[docs] add notes for stateful model changes (#3252)

* [docs] add notes for stateful model changes * Update docs/source/en/optimization/fp16.mdx Co-authored-by: Pedro Cuenca <pedro@huggingface.co> * link to accelerate docs for discarding hooks --------- Co-authored-by: Pedro Cuenca <pedro@huggingface.co>
2026-01-27 17:22:53 +03:00 · 2023-04-27 11:05:08 -07:00
parent 329d1df8f2
commit 256e6960cb
1 changed files with 7 additions and 0 deletions
--- a/docs/source/en/optimization/fp16.mdx
+++ b/docs/source/en/optimization/fp16.mdx
@@ -202,6 +202,8 @@ image = pipe(prompt).images[0]

 **Note**: When using `enable_sequential_cpu_offload()`, it is important to **not** move the pipeline to CUDA beforehand or else the gain in memory consumption will only be minimal. See [this issue](https://github.com/huggingface/diffusers/issues/1934) for more information.
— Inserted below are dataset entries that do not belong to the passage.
Calculated properties

formula & symmetry & theory & result \\
\hline
monoclinic PuPb2SrO6 & C2/m & HSE06 & calculated smallest direct gap 2.75 eV \\
trigonal AlSrIO6 & P-31c & HSE06 & calculated smallest direct gap 5.06 eV; calculated band gap in the presence of spin-orbit coupling 4.98 eV; calculated minimum vertical band gap in the presence of SOC 5.06 eV \\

formula & symmetry & system & functional & remark & result & lab value \\
\hline
SnZrO3 & P4mm & - & DFT-r2SCAN & - & hole mass (harmonic mean over directions) 0.546 m_e; energy relative to the Pm-3m structure -120.4 meV/atom & - \\
TiSnSSe3 & - & two-dimensional crystal & LDA (VWN) & - & calculated band gap 0.00 eV & - \\
CrTi2VC4 & C2/m & -0.8% equibiaxial strain in (100) & DFT-r2SCAN & - & volume 9.2 Å³ per atom & - \\
W2ZrN3 & P3m1 & using the W2MoN3 cell parameters & rVV10+SOC & - & density of states within about 0.4 eV of the Fermi level 0.474 states/eV per atom & - \\
NbBGe2 & P3m1 & - & DFT-PBEsol & - & volume 16.6 Å³ per atom & - \\
LiLaCdP2 & Pmmm & pressure: 5 GPa & DFT-PBEsol & - & calculated band gap 0.00 eV & - \\
Sc2InAlN4 & Pmmm & pressure: 20 GPa & DFT-PBEsol & - & electron effective mass 0.24 electron masses & - \\
In2GaPAs2 & Imm2 & - & DFT-PBEsol & doubtful: it includes the strain energy of another functional's geometry & formation energy -0.21 eV per atom & - \\
alpha-AuO2F6 & - & pressure: 2 GPa & optB88-vdW & - & calculated band gap 0.00 eV & - \\
InGaAl2O6 & R3 & - & DFT-PBEsol & - & volume 9.8 Å³ per atom & - \\
ZnIn2SiO6 & P4/mmm & - & SevenNet-0 (machine-learned potential) & - & formation energy -1.29 eV per atom & - \\
Ba4Ni9In13 & P-6m2 & - & DFT-PBE & - & lattice constant a 12.21 Å; lattice constant c 4.453 Å & - \\
BaAl2TiO6 & P4/mmm & on the lattice of BaAl2HfO6 & DFT-r2SCAN & - & calculated band gap 0.60 eV & - \\
Al4PAs2Sb & Pmm2 & uniaxial ε_[001] = +1%, ε⊥ = 0 & DFT-PBEsol & - & mean distance to the nearest neighbour 2.474 Å; shortest distance from Al to its first shell of neighbours 2.420 Å; longest distance from Al to its first shell of neighbours 2.620 Å & - \\
CsLaS2 & R-3m & - & PBE+D3 & - & calculated smallest direct gap 2.681 eV & - \\
SnGe5 & I-4m2 & - & revTPSS & - & calculated band gap 0.00 eV & - \\
Ni4AuAgSn4 & Pm & - & vdW-DF-cx & doubtful: it includes the strain energy of another functional's geometry & formation energy -0.20 eV per atom & - \\
GaAl3N4 & P3m1 & - & DFT-r2SCAN & - & electron effective mass 0.29 electron masses & - \\
GaAl & R-3m & - & DFT (LDA) & doubtful: it includes the strain energy of another functional's geometry & formation energy 0.03 eV per atom & - \\
Sc2CoIrO6 & C2/m & - & optB88-vdW & doubtful & hole mass (harmonic mean over directions) 2.273 m_e & - \\
Cs2Tl2I3Cl3 & R3m & - & DFT (LDA) & - & hole mass (harmonic mean over directions) 0.655 m_e & - \\
TiSi3O8 & R3m & - & DFT-r2SCAN & doubtful: it includes the strain energy of another functional's geometry & formation energy -3.06 eV per atom & - \\
O3-NaScO2 & R-3m & - & DFT-PBE & - & volume 12.0 Å³ per atom & volume 11.77 Å³/atom (diffraction) \\
HfTaNb2N4 & Pmm2 & -1.5% equibiaxial strain in (001) & DFT (LDA) & - & density of states within about 0.2 eV of the Fermi level 0.311 states/eV per atom; mean in-plane stress, positive in tension -10.90 GPa & - \\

+**Note**: `enable_sequential_cpu_offload()` is a stateful operation that installs hooks on the models.
+

 <a name="model_offloading"></a>
 ## Model offloading for fast inference and memory savings
@@ -251,6 +253,11 @@ image = pipe(prompt).images[0]
 This feature requires `accelerate` version 0.17.0 or larger.
 </Tip>

+**Note**: `enable_model_cpu_offload()` is a stateful operation that installs hooks on the models and state on the pipeline. In order to properly offload
+models after they are called, it is required that the entire pipeline is run and models are called in the order the pipeline expects them to be. Exercise caution
+if models are re-used outside the context of the pipeline after hooks have been installed. See [accelerate](https://huggingface.co/docs/accelerate/v0.18.0/en/package_reference/big_modeling#accelerate.hooks.remove_hook_from_module)
+for further docs on removing hooks.
+
 ## Using Channels Last memory format

 Channels last memory format is an alternative way of ordering NCHW tensors in memory preserving dimensions ordering. Channels last tensors ordered in such a way that channels become the densest dimension (aka storing images pixel-per-pixel). Since not all operators currently support channels last format it may result in a worst performance, so it's better to try it and see if it works for your model.